Posted: Thu Nov 19, 2009 7:34 pm
by Cyclops
What is the churning sound I hear from my hard drive whenever it is retrieving data?

Let's say you do something simple like double-click on the icon for a spreadsheet file. This simple act, on many computers, can take 20 or 30 seconds to complete, and all during that time the hard disk is churning away. The hard-disk access light flickers and the drive might make a whirring, whizzing or high-pitched whining noise. If the mechanism in the drive is loud, you definitely know that something is going on!
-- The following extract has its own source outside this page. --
DFT results

PBEsol run on monoclinic CoPt2Ni [Cm, #8], Au replacing Ni (site 3 of 3), 1 out of 12 (remark: doubtful: it relaxed to a cell whose proportions differ from the given one's by over 8%) finished: substitution energy E_sub = 0.7 eV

In the article How Hard Disks Work, you can see that there is an arm that holds the read-write heads. This arm can move the heads to tracks near the hub or near the edge of the disk. A normal hard disk is 5 inches (12.5 cm) or so in diameter. This arm, therefore, can move about 2 inches (5 cm) across the face of the disk.

The speed at which this arm can move is astonishing. The arm is very light, and its actuator is powerful and precise. The arm can slide across the face of the disk hundreds of times per second if it needs to.

If you think about how a speaker works, there is not much of a difference. A speaker is moving a lightweight cone back and forth hundreds of times per second to generate sound. As the hard-disk arm moves back and forth rapidly, it sets up vibrations that our ears hear as sounds.

Why, when you click on a simple spreadsheet file, would the disk's heads have to move so much (20 or 30 seconds worth of movement sometimes)? There are three things that cause all the movement:
To start a spreadsheet application like Excel, the hard disk has to load the application itself along with a number of DLLs (dynamic link libraries) that support the application. The total size of all these different files might be 10 to 20 megabytes, and the files are scattered all over the disk. Loading 20 megabytes of data takes a lot of time and requires the disk head to move thousands of times to retrieve all the pieces.

The data file itself has to load. The operating system (OS) has to move the head to the drive's directory to find the folder, make sure the file name exists, and then discover the location of the file. Then the OS may need to read dozens of tracks scattered all over the drive to access the file.

If the physical RAM is full, then during the loading process the OS will have to unload parts of physical RAM and save them to the paging file on the disk. So while the OS is trying to load the spreadsheet application and all the DLLs and the data file, it is at the same time trying to write millions of bytes of data to the paging file to make room for the new application. The drive head is moving all over the disk to accomplish these intermingled tasks.

Altogether, clicking on a single icon may cause 40 or 50 megabytes of data to move between the drive and RAM, with the disk heads repositioning themselves thousands of times in the process. That is why you hear the drive "churning" -- it's doing a lot of work!

What does it mean when a hard disk has a head crash?

you can see that the read/write heads do not touch the platters in the drive. When the platters spin up, they rotate at anywhere between 3,600 rpm and 7,200 rpm.

To the head, the platter seems to be moving at about 150 mph, and a very thin cushion of air forms between the head and the platter so that the head "flies" over the platter. If even the smallest bit of dust makes its way onto the platter, the flight is disrupted and the head "crashes" into the platter, scratching it. The crash, of course, sprays a lot more dust and debris onto the platter and then it's all over.

The other thing that can cause a squealing sound is the bearings in the drive motor. That is another common way for a drive to fail.

Hard disks are amazingly reliable these days, with "Mean Time Between Failures" (MTBF) of 500,000 to 1,000,000 hours. That means that, on average, a drive fails after the specified number of hours, with half of the drives lasting more than that and half lasting less. 500,000 hours is about 57 years. Clearly, not all drives last 57 years, so frequent backups are important.